- - Tuesday, August 26, 2014

The days when a boy could ride his bicycle to the park to take in a carefree summer day are gone with the wind. Society now insists on coddling the young, insisting on helmets and padding lest a raindrop fall and bruise a scalp or skull. A new Reason-Rupe poll, alas, finds that’s the way Americans want it, because they’re terrified that boys will be boys.

Among those surveyed, 83 percent demand laws against parents who won’t constantly hover over their 6-year-olds playing in a public space. Sixty-eight percent want the government to intervene lest a 9-year-old be seen by himself in a public park at high noon.

This is no theoretical concern. Police in Port St. Lucie, Fla., arrested a mom who allowed her 7-year-old son, Dominic, to walk to a park a half-mile from their home. Dominic had a cellphone and could call if he ran into trouble. His mom regularly checked in to see if he was OK.

That wasn’t OK enough for a neighborhood busybody, who saw the youngster playing on his own and called the constable. The mom was taken away and charged with felony child neglect. Putting parents away on such fluff and flimsy isn’t exactly the most effective way to ensure good parenting, but common sense goes out the window when some people talk about children.

Scary news stories about “stranger danger” and missing children abound, with the always-excited media giving the impression that kids are more at risk now than they were decades ago. That’s not true.

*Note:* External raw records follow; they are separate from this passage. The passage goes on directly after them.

Relaxed structures from a DFT study of an N vacancy near the interface of pseudomorphic Al0.25Ga0.75N on GaN(0001)

They can include metastable forms and reference structures, such as a clean host or a free molecule. Learned potentials proposed many of the starting structures, and made any amorphous part.

A periodic cell (Al20Ga140N159, charge +1), relaxed in r2SCAN:
319
Lattice="12.7344 0 0 0 11.0283 0 0 0 25.7721" pbc="T T T"
N 0 1.841 0.718
N 3.183 1.839 0.672
N 6.367 1.84 0.714
N 9.55 1.838 0.669
N 1.59 4.594 0.721
N 4.776 4.594 0.718
N 7.957 4.594 0.714
N 11.144 4.594 0.718
N 0 7.351 0.672
N 3.183 7.354 0.717
N 6.367 7.353 0.667
N 9.55 7.355 0.713
N 1.593 10.108 0.714
N 4.773 10.108 0.714
N 7.96 10.109 0.712
N 11.141 10.108 0.714
Ga 1.596 0.919 1.331
Ga 4.772 0.92 1.332
Ga 7.963 0.921 1.332
Ga 11.134 0.92 1.332
Ga 3.186 3.669 1.322
Ga 6.369 3.675 1.344
Ga 9.548 3.669 1.332
Ga 12.731 3.675 1.335
Ga 1.586 6.439 1.322
Ga 4.783 6.438 1.331
Ga 7.953 6.437 1.332
Ga 11.143 6.438 1.331
Ga 3.184 9.192 1.343
Ga 6.368 9.185 1.332
Ga 9.549 9.191 1.344
Ga 12.733 9.186 1.332
N 1.593 0.918 3.293
N 4.771 0.922 3.294
N 7.96 0.921 3.292
N 11.142 0.921 3.295
N 0.003 3.678 3.317
N 3.181 3.675 3.308
N 6.365 3.676 3.302
N 9.552 3.674 3.295
N 1.59 6.431 3.308
N 4.778 6.435 3.292
N 7.956 6.435 3.292
N 11.142 6.435 3.292
N 0 9.185 3.294
N 3.182 9.188 3.301
N 6.366 9.19 3.292
N 9.55 9.192 3.3
Ga 0.001 1.827 3.924
Ga 3.182 1.828 3.928
Ga 6.368 1.836 3.926
Ga 9.549 1.837 3.93
Ga 1.593 4.596 3.865
Ga 4.783 4.602 3.924
Ga 7.959 4.597 3.926
Ga 11.133 4.602 3.924
Ga 3.193 7.354 3.924
Ga 6.37 7.356 3.929
Ga 9.547 7.354 3.926
Ga 12.724 7.354 3.928
Ga 1.59 10.106 3.925
Ga 4.777 10.109 3.926
Ga 7.957 10.111 3.927
Ga 11.142 10.109 3.925
N 6.363 1.838 5.883
N 9.553 1.838 5.886
N 0.013 1.852 5.882
N 3.168 1.854 5.884
N 4.755 4.598 5.882
N 7.958 4.596 5.884
N 11.16 4.599 5.882
N 0.007 7.331 5.884
N 3.175 7.332 5.882
N 6.364 7.353 5.885
N 9.552 7.352 5.883
N 1.591 10.107 5.883
N 4.766 10.11 5.884
N 7.958 10.11 5.883
N 11.151 10.108 5.884
Ga 1.591 0.912 6.529
Ga 4.777 0.92 6.526
Ga 7.957 0.918 6.524
Ga 11.139 0.918 6.526
Ga 3.185 3.676 6.528
Ga 6.368 3.672 6.526
Ga 9.548 3.671 6.526
Ga 12.726 3.672 6.53
Ga 1.592 6.431 6.527
Ga 4.78 6.436 6.528
Ga 7.958 6.436 6.525
Ga 11.134 6.436 6.529
Ga 0.003 9.189 6.527
Ga 3.179 9.19 6.527
Ga 6.366 9.193 6.524
Ga 9.549 9.193 6.524
N 1.59 0.915 8.475
N 4.771 0.92 8.474
N 7.957 0.92 8.475
N 11.145 0.92 8.474
N 0.009 3.681 8.467
N 3.172 3.682 8.464
N 6.363 3.676 8.476
N 9.552 3.676 8.474
N 1.591 6.419 8.464
N 4.775 6.433 8.474
N 7.958 6.434 8.475
N 11.14 6.433 8.475
N 0 9.185 8.474
N 3.181 9.185 8.476
N 6.365 9.192 8.475
N 9.55 9.191 8.477
Ga 0.001 1.829 9.119
Ga 3.18 1.832 9.116
Ga 6.366 1.836 9.12
Ga 9.549 1.837 9.117
Ga 1.592 4.595 9.136
Ga 4.777 4.6 9.118
Ga 7.959 4.597 9.118
Ga 11.135 4.6 9.119
Ga 3.189 7.35 9.119
Ga 6.369 7.355 9.118
Ga 9.546 7.354 9.12
Ga 12.727 7.351 9.117
Ga 1.59 10.105 9.122
Ga 4.776 10.109 9.119
Ga 7.957 10.111 9.119
Ga 11.142 10.108 9.119
N -0.001 1.837 11.066
N 3.182 1.84 11.061
N 6.365 1.835 11.069
N 9.55 1.837 11.064
N 1.593 4.596 11.074
N 4.769 4.595 11.066
N 7.96 4.596 11.068
N 11.142 4.595 11.066
N 0.001 7.35 11.061
N 3.18 7.347 11.066
N 9.55 7.349 11.07
N 6.365 7.352 11.065
N 1.588 10.11 11.07
N 4.775 10.11 11.069
N 7.955 10.11 11.069
N 11.145 10.11 11.069
Ga 1.592 0.92 11.715
Ga 4.773 0.919 11.714
Ga 7.959 0.919 11.714
Ga 11.139 0.919 11.714
Ga 3.184 3.673 11.719
Ga 6.366 3.675 11.703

Not only is murder at a record low, children under 11 are the least likely of any demographic group to be a victim, according to the FBI. An FBI analysis in 2000 found that more than 80 percent of assaults on children occur in the home, not at school or in a park. Most are committed by acquaintances or, less often, by members of the family. Only 5 percent are committed by strangers.

Another Justice Department study conducted in 2000 found that of 58,200 missing-child reports, only 115 represented actual kidnappings. “Most children’s nonfamily abduction episodes,” the study concluded, “do not involve elements of the extremely alarming kind of crime that parents and reporters have in mind (such as a child’s being killed, abducted overnight, taken long distances, held for ransom or with the intent to keep the child) when they think about a kidnapping by a stranger.”

Once child-custody disputes and false reports are weeded from the numbers, the statistics show that only 14 children under the age of 17 were taken from a public park in a typical 12-month period. Staying at home is no safer; 16 were snatched away from their homes. Far more kids die every year from poisoning or drowning in the home than from abduction.

The child is the ultimate victim of the irrational fear of play time without constant surveillance. Jettisoning the training wheels from a bicycle is an important moment in a child’s life, a recognition that he can balance himself without assistance. If he falls and skins his knee, he learns there are limits to what he can do. He learns that independence has limits.

Learning the limits of independence is what growing up is all about. Forcing kids to spend their childhoods encased in bubble wrap, bathed in the glow of a television screen, creates a generation of timid dependents. Small wonder that Obamacare encourages 26-year-old “children” to freeload on their parents’ health insurance plans.

The Florida mom deserves congratulations, not a felony conviction, for trying to enable her son to grow up the way nature intends him to.